[[ Text under study open ]]
Friends of Animals v. United States Fish & Wildlife Service
879 F.3d 1000
| 9th Cir. | 2018Background
- Northern spotted owl listed as threatened (ESA); habitat loss and competition from invading barred owls contributed to declines.
- U.S. Fish and Wildlife Service adopted a recovery plan recommending large-scale experimental removal of barred owls to study effects on spotted owl occupancy, reproduction, and survival.
- Service prepared an EIS and issued a scientific-collecting permit under 50 C.F.R. § 21.23 authorizing lethal and nonlethal take (modified from 3,600 to 1,600 barred owls); specimens to be donated to research institutions.
- Friends of Animals and Predator Defense sued, arguing the Migratory Bird Treaty Act (MBTA) prohibits permitting scientific takes unless the taking advances conservation or understanding of the very species taken (the "same-species theory").
- District court granted summary judgment to the Service; on appeal, the Ninth Circuit reviewed only the MBTA claim and affirmed.
[[ Text under study closed ]]
### Activity
According to the case summary on the barred owl removal permit, which two groups sued over the permit?
[[ Record excerpts open ]]
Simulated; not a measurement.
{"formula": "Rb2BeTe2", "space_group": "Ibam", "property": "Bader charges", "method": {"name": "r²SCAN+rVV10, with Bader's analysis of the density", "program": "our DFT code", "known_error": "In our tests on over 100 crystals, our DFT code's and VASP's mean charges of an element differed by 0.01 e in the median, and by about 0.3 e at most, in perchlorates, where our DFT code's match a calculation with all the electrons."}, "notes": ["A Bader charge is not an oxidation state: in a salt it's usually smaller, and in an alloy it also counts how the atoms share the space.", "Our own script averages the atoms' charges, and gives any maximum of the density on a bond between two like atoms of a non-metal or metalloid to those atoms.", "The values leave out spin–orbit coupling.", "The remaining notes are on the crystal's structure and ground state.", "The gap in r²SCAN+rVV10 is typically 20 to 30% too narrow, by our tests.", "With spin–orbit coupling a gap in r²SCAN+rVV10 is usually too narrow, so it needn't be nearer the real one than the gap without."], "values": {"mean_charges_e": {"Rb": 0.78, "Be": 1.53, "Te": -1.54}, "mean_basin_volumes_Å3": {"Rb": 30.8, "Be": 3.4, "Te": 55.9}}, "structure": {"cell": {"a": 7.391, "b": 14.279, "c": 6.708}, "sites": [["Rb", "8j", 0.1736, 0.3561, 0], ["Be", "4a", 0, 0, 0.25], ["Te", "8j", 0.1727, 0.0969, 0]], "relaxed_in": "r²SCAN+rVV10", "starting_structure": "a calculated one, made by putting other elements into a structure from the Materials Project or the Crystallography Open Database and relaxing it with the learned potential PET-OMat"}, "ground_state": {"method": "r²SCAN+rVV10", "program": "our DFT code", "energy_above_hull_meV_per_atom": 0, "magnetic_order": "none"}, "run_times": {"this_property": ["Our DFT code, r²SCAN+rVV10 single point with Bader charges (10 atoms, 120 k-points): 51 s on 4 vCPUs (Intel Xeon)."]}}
[[ Record excerpts closed ]]
[[ Record excerpts open ]]
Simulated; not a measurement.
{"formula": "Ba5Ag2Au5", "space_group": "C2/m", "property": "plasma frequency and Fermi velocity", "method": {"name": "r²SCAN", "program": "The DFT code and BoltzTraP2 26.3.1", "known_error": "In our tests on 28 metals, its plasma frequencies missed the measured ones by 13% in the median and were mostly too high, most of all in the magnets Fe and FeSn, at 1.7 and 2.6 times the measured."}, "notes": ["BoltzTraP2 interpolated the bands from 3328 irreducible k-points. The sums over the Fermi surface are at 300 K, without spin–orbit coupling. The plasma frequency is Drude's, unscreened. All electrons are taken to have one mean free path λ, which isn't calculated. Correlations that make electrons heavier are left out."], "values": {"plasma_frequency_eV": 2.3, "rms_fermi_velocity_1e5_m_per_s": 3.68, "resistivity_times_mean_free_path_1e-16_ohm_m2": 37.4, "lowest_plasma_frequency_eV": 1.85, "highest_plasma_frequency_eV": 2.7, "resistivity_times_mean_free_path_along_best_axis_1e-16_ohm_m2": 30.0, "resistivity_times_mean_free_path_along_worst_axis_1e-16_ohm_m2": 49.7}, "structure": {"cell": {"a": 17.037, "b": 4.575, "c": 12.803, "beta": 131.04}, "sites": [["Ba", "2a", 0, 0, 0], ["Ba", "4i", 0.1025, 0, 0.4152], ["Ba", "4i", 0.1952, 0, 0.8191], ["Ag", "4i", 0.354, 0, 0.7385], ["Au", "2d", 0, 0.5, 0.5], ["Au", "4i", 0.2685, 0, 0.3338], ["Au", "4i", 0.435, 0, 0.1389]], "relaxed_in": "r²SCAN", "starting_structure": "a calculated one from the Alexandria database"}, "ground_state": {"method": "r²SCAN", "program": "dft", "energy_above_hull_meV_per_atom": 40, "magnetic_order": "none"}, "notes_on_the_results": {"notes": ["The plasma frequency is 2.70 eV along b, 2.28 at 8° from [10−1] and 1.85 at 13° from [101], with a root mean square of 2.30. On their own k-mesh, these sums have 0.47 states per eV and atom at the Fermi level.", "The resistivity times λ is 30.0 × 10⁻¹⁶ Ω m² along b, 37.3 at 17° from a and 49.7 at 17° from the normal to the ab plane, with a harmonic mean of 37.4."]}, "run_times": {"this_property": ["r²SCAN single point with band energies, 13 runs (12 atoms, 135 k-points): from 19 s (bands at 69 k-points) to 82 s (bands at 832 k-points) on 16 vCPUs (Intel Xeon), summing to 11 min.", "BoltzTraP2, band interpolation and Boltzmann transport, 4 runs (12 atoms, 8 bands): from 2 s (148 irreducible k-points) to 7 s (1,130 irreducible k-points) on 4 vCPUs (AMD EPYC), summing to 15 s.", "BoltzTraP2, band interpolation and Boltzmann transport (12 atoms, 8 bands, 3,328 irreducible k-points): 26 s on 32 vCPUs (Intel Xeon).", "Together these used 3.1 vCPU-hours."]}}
[[ Record excerpts closed ]]
[[ Record excerpts open ]]
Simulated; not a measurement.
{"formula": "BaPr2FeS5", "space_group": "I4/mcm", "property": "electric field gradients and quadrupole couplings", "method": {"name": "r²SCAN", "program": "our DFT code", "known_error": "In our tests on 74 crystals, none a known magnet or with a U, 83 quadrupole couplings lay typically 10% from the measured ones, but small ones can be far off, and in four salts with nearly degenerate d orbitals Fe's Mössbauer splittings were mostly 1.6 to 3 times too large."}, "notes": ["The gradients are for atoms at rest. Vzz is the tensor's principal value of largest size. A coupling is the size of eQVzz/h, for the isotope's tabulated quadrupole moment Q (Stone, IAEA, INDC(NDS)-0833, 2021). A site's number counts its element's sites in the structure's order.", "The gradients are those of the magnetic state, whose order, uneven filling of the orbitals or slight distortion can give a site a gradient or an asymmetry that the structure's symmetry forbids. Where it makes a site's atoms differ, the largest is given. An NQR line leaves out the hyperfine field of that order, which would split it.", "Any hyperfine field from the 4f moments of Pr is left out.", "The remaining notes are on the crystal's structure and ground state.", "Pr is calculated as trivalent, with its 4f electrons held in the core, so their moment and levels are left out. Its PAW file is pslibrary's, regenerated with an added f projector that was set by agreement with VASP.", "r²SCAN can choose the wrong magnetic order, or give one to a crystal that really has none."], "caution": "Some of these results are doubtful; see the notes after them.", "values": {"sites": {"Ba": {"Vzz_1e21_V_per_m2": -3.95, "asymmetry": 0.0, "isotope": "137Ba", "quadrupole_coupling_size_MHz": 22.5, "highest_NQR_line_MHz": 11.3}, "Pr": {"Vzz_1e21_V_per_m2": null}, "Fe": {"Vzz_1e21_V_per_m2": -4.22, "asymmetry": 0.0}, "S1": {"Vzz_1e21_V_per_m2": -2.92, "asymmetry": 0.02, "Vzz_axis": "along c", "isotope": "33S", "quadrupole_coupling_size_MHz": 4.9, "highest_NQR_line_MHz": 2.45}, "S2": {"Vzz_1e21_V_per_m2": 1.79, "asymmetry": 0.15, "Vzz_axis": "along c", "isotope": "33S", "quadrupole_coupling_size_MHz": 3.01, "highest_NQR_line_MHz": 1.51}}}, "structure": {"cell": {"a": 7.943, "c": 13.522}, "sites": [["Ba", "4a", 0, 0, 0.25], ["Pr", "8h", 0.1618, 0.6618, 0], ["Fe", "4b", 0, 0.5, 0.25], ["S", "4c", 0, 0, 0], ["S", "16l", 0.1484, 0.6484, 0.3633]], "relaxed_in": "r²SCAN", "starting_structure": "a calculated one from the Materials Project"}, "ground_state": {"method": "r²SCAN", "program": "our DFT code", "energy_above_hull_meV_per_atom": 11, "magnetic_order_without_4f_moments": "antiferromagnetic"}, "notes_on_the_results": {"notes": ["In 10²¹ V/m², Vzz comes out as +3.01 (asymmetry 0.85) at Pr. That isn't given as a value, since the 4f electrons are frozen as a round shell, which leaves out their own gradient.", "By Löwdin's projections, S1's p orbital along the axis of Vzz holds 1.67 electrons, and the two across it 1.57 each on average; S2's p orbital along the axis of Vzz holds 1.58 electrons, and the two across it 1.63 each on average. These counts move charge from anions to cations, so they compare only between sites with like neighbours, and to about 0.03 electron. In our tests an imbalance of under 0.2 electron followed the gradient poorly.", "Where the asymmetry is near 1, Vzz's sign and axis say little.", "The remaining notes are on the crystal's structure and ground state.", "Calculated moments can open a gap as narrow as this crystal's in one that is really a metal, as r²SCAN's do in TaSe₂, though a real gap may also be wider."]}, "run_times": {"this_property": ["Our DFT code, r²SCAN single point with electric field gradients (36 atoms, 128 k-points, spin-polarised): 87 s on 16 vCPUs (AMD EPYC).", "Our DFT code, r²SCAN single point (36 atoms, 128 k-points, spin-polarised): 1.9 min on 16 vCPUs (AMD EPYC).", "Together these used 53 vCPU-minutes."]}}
[[ Record excerpts closed ]]
### Exercise result
Friends of Animals and Predator Defense.